As children we exist in a near constant state of wonder. Everything is new, fresh, and exciting. We approach the world from this perspective. We marvel at the beauty that exists all around us. A climbable tree is magical. Every new person we meet is a mystery to be explored. The different textures of grass we walk upon is a discovery. We listen to the stories we are told with the same excitement and focus that later in life requires a multi-million dollar Hollywood special effects extravaganza to achieve.

We look on in amazement at a brook as it babbles its way through an immaculate forest. Animals captivate us in ways we can’t begin to explain. Even the simple act of sorting through the myriad shapes and colors of the stones on our path, and deciding which ones to keep, is a spellbinding joy. Our creativity is unencumbered and in full evidence in countless different ways.

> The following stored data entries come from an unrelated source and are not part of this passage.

Within DFT-LDA, FeGaAl (Pmmm) is found to have a density of states within about 0.2 eV of the Fermi energy of 0.719 states/eV per atom, an average band velocity magnitude at E_F of 3.780 10⁵ m/s and a largest local magnetic moment (spin contribution) of 0.000 μB.
MgZn₄S₃Te₂ (R3m) was studied in r2SCAN meta-GGA, where its electron effective mass m* equals 0.18 m0.
CdCr₂GeO₆ (R3) (at the lattice parameters of CdCr₂SnO₆) was studied in HSE06 hybrid DFT, where its electron effective mass m* equals 1.38 m0.
Within PET-OMAD-S (machine-learned potential), TlHgSbBr₆ (P312) is found to have a G_H of 4.47 GPa, a Hill Young's modulus E_H of 12.30 GPa, an elastic modulus C11 of 28.64 GPa, an elastic modulus C12 of 17.86 GPa, an elastic modulus C13 of 12.69 GPa and an elastic modulus C33 of 16.45 GPa.
Within PET-OMat-S (machine-learned potential), TiCo₄Al₃ (P4/mmm) is found to have a G_H of 77.46 GPa, a Hill Young's modulus E_H of 202.4 GPa, an elastic modulus C11 of 253.9 GPa, an elastic modulus C12 of 119.0 GPa, an elastic modulus C13 of 153.8 GPa and an elastic modulus C33 of 207.6 GPa.
NaInSnF6 (P312) was studied in TASK, where its calculated energy gap equals 4.47 eV.
Within DFT-LDA, Sr2CoPO6 (Fm-3m) is found to have a density of states within about 0.2 eV of the Fermi energy of 0.382 states/eV per atom, a spin polarisation near the Fermi level of -98.25 % and a largest local magnetic moment (spin contribution) of 2.784 μB.
AgAlSe₂ (silver aluminum selenide) (P3m1) was studied in HSE06 hybrid DFT, where its cell length a equals 3.720 angstrom, its cell length c equals 7.142 angstrom, its density equals 5.681 g/cm3 and its ⟨d_NN⟩ equals 2.548 angstrom. In experiments on AgAlSe2 (chalcopyrite, I-42d), the density is 5.07 g/cm³ (X-ray).
MgZrRuRh (F-43m) was studied in PET-MAD-S 1.6 (machine-learned potential), where its mean atomic volume equals 16.0 Å³/atom.
Within HSE06 hybrid DFT, B₅Al₂Sb₇ (I-4m2) is found to have a calculated min. direct gap of 0.444 eV.
Within PET-OMat-S (machine-learned potential), Mn₂FeAs (F-43m) (+2% (110) biaxial strain) is found to have a mean atomic volume of 11.9 Å³/atom.
Within DFT-LDA, HfNbCS (P63mc) is found to have a density of states within about 0.4 eV of the Fermi energy of 0.354 states/eV per atom.
Fe₁₂NiPd₃ (Pm-3m) (at the lattice parameters of Fe₁₂Co₃Ni) was studied in r2SCAN meta-GGA, where its total magnetic moment per atom equals 2.26 μB per atom.
MgCd₃Hg₂Te₆ (C2) was studied in PET-OMat-S (machine-learned potential), where its G_H equals 12.70 GPa, its Hill Young's modulus E_H equals 33.85 GPa, its VRH Poisson's ratio equals 0.333, its aggregate compressional wave velocity V_P equals 2.946 km/s, its transverse elastic wave velocity in the polycrystal equals 1.475 km/s and its elastic Debye temperature θ_D equals 148.8 K.
ZB indium phosphide (applied [001]–[110] shear of +6.75%) was studied in PBEsol+D3, where its hole effective mass (harmonic mean over directions) equals 0.131 m0, its energy difference ΔE with respect to the unstrained lattice equals 15.32 meV atom⁻¹ and its shearing stress (τ) equals 2.867 GPa. In the lab, unstrained InP (F-43m) shows a hole mass of 0.4 m_e (298 K).
Within SevenNet-0 (machine-learned potential), Nb₅Cr₄ (I4/mmm) is found to have a mean atomic volume of 15.5 Å³/atom.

Computed values

We ran BLYP on rock-salt AgCl and found that its volume per atom is 24 Å^3/atom. Experimentally, it has a volume of 21.33 Å³/atom (diffraction). When PdCoSbAs [#25] is calculated with PET-OMat-S (machine-learned potential), the volume per atom is 17 Å^3/atom. When low-cristobalite GaPO4 is calculated with LDA, the volume per atom is 13 Å^3/atom. In experiments on GaPO4 (C2221), the volume is 13.89 Å³/atom (diffraction). When Nb2PSbS2 [#8] is calculated with GGA-PBE, the volume per atom is 19 Å^3/atom. When Sn2Ge2Se2TeS [Pm] (1 + 1 superlattice) is calculated with rVV10, the volume per atom is 27 Å^3/atom. We ran SevenNet-0 (machine-learned potential) on In2SbAs [#156] (2/2 SL) and found that its volume per atom is 33 Å^3/atom. We ran r²SCAN on PbSnCSi [#6] (4/4 SL) and found that its volume per atom is 23 Å^3/atom. When α-SnSe [#62] is calculated with LDA, the volume per atom is 26 Å^3/atom. When SnSe (Fm-3m) is measured, the volume is 27.27 Å³/atom (diffraction). When rock-salt LiCl [Fm-3m] is calculated with PET-MAD-S 1.6 (machine-learned potential), the volume per atom is 17 Å^3/atom. In experiments on it, the volume is 17.00 Å³/atom (diffraction). When TaNbP2 [Imm2] is calculated with GGA-PBE, the volume per atom is 16 Å^3/atom. When Ag3Al3Li2 [#59] (2/2 SL) is calculated with GGA-PBEsol, the volume per atom is 16 Å^3/atom. When Pb4C2SiGe [#6] (2/2 SL) is calculated with PET-MAD-S 1.6 (machine-learned potential), the volume per atom is 25 Å^3/atom. When PbSnSSe [#6] (2/2 SL) is calculated with LDA, the volume per atom is 25 Å^3/atom. We ran GGA-PBEsol on GaAlY6C2 [#166] (2/2 SL) and found that its volume per atom is 22 Å^3/atom. We ran MACE-MPA-0 (machine-learned potential) on SnP [#164] (remark: doubtful: it relaxed to a cell whose proportions differ from the given one's by over 8%) and found that its volume per atom is 25 Å^3/atom. When TaTiNb2Re4 [P2/m] (1 + 1 superlattice) is calculated with GGA-PBE, the volume per atom is 16 Å^3/atom.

Computed values

BaLaMnH$_{6}$ (P4/nmm)
functional: GGA-PBE
net magnetization: 0.00 μB/atom

MnV$_{2}$O$_{5}$ (P1)
functional: r2SCAN+U
calculated smallest valence-to-conduction band separation at the same k-point: 0.58 eV

Ti3CoB2 (Amm2)
functional: GGA-PBE
net magnetization: 0.05 μB/atom

Ba2Pd4Ag3In3 (Pmm2)
functional: r²SCAN
net magnetization: 0.00 μB/atom

Y$_{3}$Ni (Pnma)
functional: GGA-PBE
density: 5.11 g/cm3
decomposition energy (negative if stable): -18 meV atom⁻¹
cohesive energy of the solid: 4.58 eV atom⁻¹
density of states at the Fermi energy: 1.08 per eV per atom

RbZnScF6 (Pmma)
functional: r²SCAN
shear modulus: 40 GPa
Young's modulus E: 104 GPa

MoNiB (Pnma)
functional: r²SCAN
cell volume per atom: 10.2 Å3/atom

MgFeO$_{2}$(OH)$_{2}$ (P1)
functional: r2SCAN+rVV10
heat of formation: -1.72 eV atom⁻¹

Heusler Ru$_{2}$TiSn (Fm$\bar{3}$m)
functional: GGA-PBE
heat of formation: -0.55 eV atom⁻¹

KSrTaTcO$_{6}$ (F$\bar{4}$3m)
functional: r2SCAN+rVV10
cell volume per atom: 12.5 Å3/atom

NaSrSb (P-62m)
functional: HSE
calculated energy band gap: 1.56 eV

Fe$_{3}$TiO$_{6}$ (P1)
functional: r2SCAN+U
heat of formation: -2.12 eV atom⁻¹

ZrOCl (Pmmn)
functional: the learned potential PET-MAD, at its own relaxed structure and not DFT's
MLIP-optimized volume: 19.93 Å3/atom
formation energy E$_{f}$ from a purely MLIP-based relaxation: -2.669 eV atom⁻¹
MLIP hull distance at the MLIP-optimized geometry: 194 meV atom⁻¹

Ta$_{3}$OsCu$_{2}$Si$_{3}$ (Amm2)
functional: GGA-PBE
cell volume per atom: 14.5 Å3/atom

KNdTe$_{2}$ (Fd$\bar{3}$m)
functional: GGA-PBE
heat of formation: -1.40 eV atom⁻¹

TlCr$_{5}$Te$_{2}$Se$_{6}$ (C2/m)
functional: GGA-PBE
heat of formation: -0.43 eV atom⁻¹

DFT results

[r2SCAN+D3(BJ)] ZrSnSe₄ (C2/m), nanosheet, 1 layer: calculated band gap = 0.00 eV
Simulation summary

ordered ScTa₀.₅Nb₀.₅O₄ [P1, #1] by SevenNet-l3i5 (machine-learned potential) => enthalpy of formation -3.1 eV per atom
Cu₂Al₃ [P3̄m1, #164], neutral Cᵢ center, 30-atom supercell, Al-rich conditions by DFT-PBE => defect formation energy 2.1 eV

Computed values

LC-ωPBE run on L21 AlFe2Ta, at p = 16 GPa finished: computed minimum direct band gap = 6.415 eV
optB88-vdW run on La2Se4Sn in C2/m, No. 12 finished: computed minimum direct band gap = 1.390 eV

First-principles data

RuCuI$_6$ (C2/m, no. 12) was studied in r2SCAN+D3(BJ), where its mean distance d$_{avg}$ of the 6 nearest atoms from the Ru site equals 2.671 angstrom.

Ru$_2$Bi$_3$ScO$_9$ (C2/m, no. 12) was studied in PBEsol, where its mean distance d$_{avg}$ of the 6 nearest atoms from the Ru site equals 1.996 angstrom.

Then, eventually, something begins to change in us. Our caregivers begin the process of preparing us for the difficulties of life in the “real” world. School begins in earnest. Responsibilities begin to accrue. Scaffoldings of rules and belief systems are applied to our young minds. Discipline becomes the order of the day.

These new paradigms emerge in sharp relief to the simple wonder that has been the hallmark of our existence thus far. Our minds resist, recoil, but given our utter dependence on our caregivers for necessities like food, water, shelter, and protection – we acquiesce. The simple joy and awe of the world we were triumphantly born into gives way to the constraints, requirements, and suppressions of the “adult” world.

We, of course, sense the change. At some deep, fundamental level, we mourn the loss. But we are too young yet to comprehend that what we are experiencing is likely our first course in grief.

In recent days the brutal temperatures and suffocating humidity of summer in the south have begun to give way to the first whispers of fall. The air smells different, the mood feels different. People are venturing back outdoors from their months long, heat-induced confinement. This transition is one of life’s natural happiness inflection points. It is exquisite.

Yesterday evening my wife and I gathered our 4 legged parcel of joy and ventured out into the world for a long walk. Midpoint, we stopped so that everyone, woefully out of shape from the torturous summer temps and a dose of simple summer laziness, could take a break. We settled in the grass beneath a magnificent oak tree. That moment is when I realized just how special, how beautiful it was simply sitting with it all. The months long absence had delivered magic. Everything was at once new again. My mind was still, at peace, and without passage.

This wholly uncomplicated event served as a powerful reminder that the things I hope to learn in my spiritual practice, in my meditation, in the books I read – all these things I already know. I just needed to remember them. I just needed to invite the child to come back home again. I think he’ll like it here.